Encapsulated by age and independently of their qualities, there are constructions that are protected to the point of paroxysm with the ‘vaseline’ of ‘that which is ours’. It is industrial buildings that can be subject to a good number of reflections, and to interventions distanced from the predictable. The terms ‘refurbishment’ and ‘preservation’ present themselves as staples fixing actions to existing reality: return the building to its original state, assuming this is desirable and possible, and apply the chloroform of stabilization.
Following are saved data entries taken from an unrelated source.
Calculated properties

We ran HISS+SOC on the (010) surface of PbSnS2 (C2/m) (12.3 Å film) (remark: doubtful: the cells may differ in a second way, such as a distortion that only some of them made, so their differences needn't come from the stated change) and found that its ionization energy is 4.99 eV.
Computed values

Formula	Space group	Theory	Remark	Result
(10-10) NiAs-type scandium monotelluride surface	-	r²SCAN	on (10−10), with the saddle 0.11 eV below the gas	barrier to splitting gaseous H2O in r2SCAN 0.00 eV
matlockite-type barium fluoroiodide	-	r2SCAN+rVV10	-	net magnetic moment 0.00 μB/atom
BiAs3Te6	No. 160	HSE06+D3	without spin-orbit coupling	calculated band gap 0.41 eV
GaAl16As15S48	No. 8	HSE06	-	calculated band gap 1.97 eV
(1 0 2) Ir2ZnSi surface	No. 123	r²SCAN	-	adsorption energy of whole H2O in r2SCAN -0.38 eV
HgZn3S4	Pmn21	r2SCAN+rVV10	-	formation energy -0.77 eV/atom
Bi2WO6	C2/m	r2SCAN+rVV10	-	density-of-states mass of the electrons 2.93 mₑ; density-of-states mass of the holes 6.35 mₑ; electrons' least distance to the next band, among the states near their edge 0.04 eV; electron mass in the lightest direction 1.14 mₑ; electron mass in the heaviest direction 8.73 mₑ; distance from the electrons' edge to the other spin's 0.00 eV
CuHf6N4	No. 166	r²SCAN	-	bulk modulus 209 GPa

Simulation summary

compound & symmetry & case & theory & remark & result \\
\hline
4H-SiC & P63mc & Mg on Si's site next to a vacancy of C, 4H polytype, charge +1, spin 1/2, on the hexagonal site of Si and the quasi-cubic site of C, about C1 symmetry, nucleus: Mg with 3 C at 2.08 to 2.21 Å, part of the defect, 2.21 Å from the atom with the most spin & DD-PBE0 on HSE06 geometries & - & quadrupole coupling eQVzz/h of ²⁵Mg -18.0 MHz; net spin on the atom (in its Voronoi cell) 0.054 electrons \\
β-silicon nitride & P6₃/m, hexagonal & pair made of a H interstitial defect and Si-site Mg (Hᵢ–Mg_Si), charge 0, spin 1/2, about Cs symmetry, nucleus: Mg with 4 N at 1.92 to 2.07 Å and 1 H at 2.12 Å, part of the defect, 1.94 Å from the atom with the most spin & PBEsol on HSE06 geometries & - & quadrupole coupling eQVzz/h of ²⁵Mg 16.2 MHz; net spin on the atom (in its Voronoi cell) -0.001 electrons \\
quartz (silica) & P3₂21, trigonal & pair made of Si-site Mg and Si-site B (Mg_Si–B_Si), charge -2, spin 1/2, about C1 symmetry, nucleus: Mg with 4 O at 1.87 to 2.00 Å, part of the defect, 2.0 Å from the atom with the most spin & DD-PBE0 on HSE06 geometries & - & quadrupole coupling eQVzz/h of ²⁵Mg 10.1 MHz; net spin on the atom (in its Voronoi cell) -0.001 electrons \\
MgO (magnesium oxide) & - & pair made of an O vacancy and a Mg vacancy (V_O–V_Mg), charge -1, spin 1/2, about C4v symmetry, nucleus: Mg with 5 O at 2.02 to 2.14 Å, 3.12 Å from the atom with the most spin, mean of 4 alike & r2SCAN on HSE06 geometries & - & quadrupole coupling eQVzz/h of ²⁵Mg 7.30 MHz; net spin on the atom (in its Voronoi cell) 0.138 electrons \\
ZnO (zinc oxide) & - & pair made of a Zn vacancy and Zn-site Mg (V_Zn–Mg_Zn), charge +1, spin 3/2, about Cs symmetry, nucleus: Mg with 4 O at 1.92 to 1.98 Å, part of the defect, 4.74 Å from the atom with the most spin & r2SCAN on HSE06 geometries & - & quadrupole coupling eQVzz/h of ²⁵Mg -4.15 MHz; net spin on the atom (in its Voronoi cell) -0.002 electrons \\
cubic diamond (carbon) & - & Mg on a lattice site (Mg_C), charge 0, spin 1, about C3v symmetry, nucleus: Mg with 12 C at 1.83 to 2.56 Å, part of the defect, 1.86 Å from the atom with the most spin & HSE06 & - & quadrupole coupling eQVzz/h of ²⁵Mg -30.1 MHz; field-gradient asymmetry η 0.00; net spin on the atom (in its Voronoi cell) 0.126 electrons; net s spin on the atom (in its PAW sphere) -0.009 electrons; net p spin on the atom (in its PAW sphere) 0.079 electrons; net d spin on the atom (in its PAW sphere) 0.038 electrons \\
Si (silicon) & - & Mg on a lattice site (Mg_Si), charge 0, spin 1, about C3v symmetry, nucleus: Mg with 4 Si at 2.49 to 2.61 Å, part of the defect, 2.58 Å from the atom with the most spin & HSE06 & rough, as it's sensitive to the k-mesh & quadrupole coupling eQVzz/h of ²⁵Mg -13.5 MHz; field-gradient asymmetry η 0.00 \\
monoclinic hafnium oxide & P2₁/c, monoclinic & pair made of an O vacancy and Hf-site Mg (V_O–Mg_Hf), charge +1, spin 1/2, on the O site with 3 Hf at a mean 2.08 Å, about C1 symmetry, nucleus: Mg with 6 O at 2.07 to 2.18 Å, part of the defect, 2.18 Å from the atom with the most spin & r2SCAN on HSE06 geometries & this charge is never the stable one & quadrupole coupling eQVzz/h of ²⁵Mg -8.15 MHz; net spin on the atom (in its Voronoi cell) -0.004 electrons \\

First-principles data

PBEsol predicts that La3Fe2RuCo6 (C2/m) (remark: doubtful: it relaxed to a cell whose proportions differ from the given one's by over 8%) has a ΔH_mix relative to LaRuCo2 (R-3m) and LaFeCo2 (R-3m) of -1.965 meV/atom, a Poisson's ratio from the Hill-averaged bulk and shear moduli of 0.328, a longitudinal wave velocity of the polycrystalline aggregate of 4.600 km s⁻¹, an aggregate shear-wave velocity V_S of 2.326 km s⁻¹ and a θ_D^el of 300.1 K.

“Something happens, and from the moment it begins to happen, nothing can ever be the same again”, wrote Auster with astonishing simplicity. The word ‘intervene’ is traversing rocky but more exciting ground. Intervention is born from questioning the quality of things. It reflects on need, and ultimately infers what it must do bravely and roughly. This acting on industrial buildings benefits from not being subject to the rules that governed their original uses; a tricky advantage considering how some architects tend to forget about the rough beauty of what grew on the sole seed of utility. Even so, building of this kind carry the seed for their transformation. In most cases these places continue to be deposits of a culture that does not seem to be giving that much.

Modifying built matter is one of the systems most often used in reconstructing former containers of industrial work. These buildings patch each other up, benefit from a paint job, or tattoo their skins with recognizable geometries. They are built with objects within the object, or build themselves with the materials of their own destruction, resorting to the widespread penchant for zero residue. I am inclined toward recycling, of an enormous poetic intensity. The material of a place is changed, new uses are attached to it, and the building becomes a different being.

Neither refurbished like the Lute nor preserved like Disney or cosmeticized like Jackson, today’s metaphor for interminable, if not sustainable, action is Cher. Over twenty interventions to redistribute and densify by changing uses, passing from a moving to a non-moving body...and even when non-moving, something begins to happen.